5. The method or the barrier pill according to any one of paragraphs 1-4, wherein the aqueous fluid comprises a brine comprising water and about 5 wt % to about 50 wt % of a salt.

6. The method or the barrier pill according to any one of paragraphs 1-5, wherein the brine comprises about 15 wt % to about 50 wt % of the salt.

7. The method or the barrier pill according to any one of paragraphs 1-6, wherein the first fluid and the second fluid have different densities.

8. The method or the barrier pill according to any one of paragraphs 1-7, wherein a density of the first fluid is less than a density of the second fluid, and wherein the first fluid is further downhole than the second fluid.

9. The method or the barrier pill according to any one of paragraphs 1-8, wherein the first fluid and the second fluid are independently one or more of drilling fluids, treatment fluids, weighted fluids, production fluids, formation fluids, fracturing fluids, other downhole or annular fluids, or any combination thereof.

10. The method or the barrier pill according to any one of paragraphs 1-9, wherein the viscoelastic surfactant comprises a methyl ester sulfonate, a betaine, a sulfosuccinate, a taurate, an amine oxide, an ethoxylated fatty amine, a quaternary ammonium compound, or any combination thereof.

11. The method or the barrier pill according to any one of paragraphs 1-10, wherein the viscoelastic surfactant comprises an ammonium salt of an alkyl ether sulfate surfactant, a cocoamidopropyl dimethylamine oxide surfactant, and at least one of a cocoamidopropyl betaine surfactant, a cocoamidopropyl hydroxysultaine surfactant, or a combination thereof.

12. The method or the barrier pill according to any one of paragraphs 1-11, wherein the viscoelastic surfactant comprises an ethoxylated alcohol ether sulfate surfactant, an alkyl or alkene amidopropyl betaine surfactant, and an alkyl or alkene dimethylamire oxide surfactant.

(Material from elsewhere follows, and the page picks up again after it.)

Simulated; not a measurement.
{"formula": "(NH3OH)Cl", "space_group": "P2_1/c", "property": "Bader charges", "method": {"name": "r²SCAN+rVV10, with Bader's analysis of the density", "program": "our DFT code", "known_error": "In our tests on over 100 crystals, our DFT code's and VASP's mean charges of an element differed by 0.01 e in the median, and by about 0.3 e at most, in perchlorates, where our DFT code's match a calculation with all the electrons."}, "notes": ["Sites are numbered by element in the order of the structure's list, and are given only where an element's atoms differ by 0.05 e or more.", "A Bader charge is not an oxidation state: in a salt it's usually smaller, and in an alloy it also counts how the atoms share the space.", "Our own script averages the atoms' charges, and gives any maximum of the density on a bond between two like atoms of a non-metal or metalloid to those atoms.", "The remaining notes are on the crystal's structure and ground state.", "In a crystal of molecules, the gap in r²SCAN+rVV10 was typically 35 to 45% narrower than by G₀W₀ in our tests."], "values": {"mean_charges_e": {"N": -0.62, "H": 0.53, "Cl": -0.73, "O": -0.76}, "charges_of_unlike_sites_e": {"H1": 0.49, "H2": 0.5, "H3": 0.62, "H4": 0.5}, "mean_basin_volumes_Å3": {"N": 11.1, "H": 2.4, "Cl": 30.3, "O": 14.6}}, "structure": {"cell": {"a": 6.815, "b": 5.906, "c": 7.595, "beta": 121.03}, "sites": [["N", "4e", 0.2225, 0.1646, 0.2761], ["H", "4e", 0.0774, 0.1771, 0.131], ["H", "4e", 0.2127, 0.0256, 0.3546], ["H", "4e", 0.2605, 0.0168, 0.8226], ["H", "4e", 0.3701, 0.1526, 0.2689], ["Cl", "4e", 0.261, 0.6895, 0.1076], ["O", "4e", 0.2365, 0.1456, 0.894]], "relaxed_in": "r²SCAN+rVV10", "starting_structure": "a measured one from the Crystallography Open Database"}, "ground_state": {"method": "r²SCAN+rVV10", "program": "our DFT code", "energy_above_hull_meV_per_atom": 230, "magnetic_order": "none"}, "run_times": {"this_property": ["Our DFT code, r²SCAN+rVV10 single point with Bader charges (28 atoms, 150 k-points): 8 s on 16 vCPUs (Intel Xeon)."]}}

13 The method or the barrier pill according to any one of paragraphs 1-12, wherein the viscoelastic surfactant comprises an alpha-olefinic sulfonate surfactant and a betaine surfactant.

14. The method or the barrier pill according to any one of paragraphs 1-13, wherein the barrier pill further comprises an acid precursor.

15. The method or the barrier pill of paragraph 14, wherein the acid precursor comprises: a substituted or unsubstituted (C1-C20)hydrocarbyl ester of a substituted or unsubstituted (C1-C20)alkanoic acid; a homo- or hetero-anhydride of a substituted or unsubstituted (C1-C20)alkanoic acid; or a combination thereof.

16. The method or the barrier pill of paragraph 14, wherein the acid precursor comprises: a (C1-C5)alkyl ester of a substituted or unsubstituted (C1-C5)alkanoic acid; a (C1-C5)alkyl ester or anhydride of a mono- or poly-hydroxy substituted (C1-C5)alkanoic acid; or a combination thereof.

17. The method or the barrier pill of paragraph 14, wherein the acid precursor comprises a substituted or unsubstituted (C1-C20)hydrocarbyl ester or anhydride of at least one of formic acid, acetic acid, lactic acid, glycolic acid, propionic acid, or any combination thereof.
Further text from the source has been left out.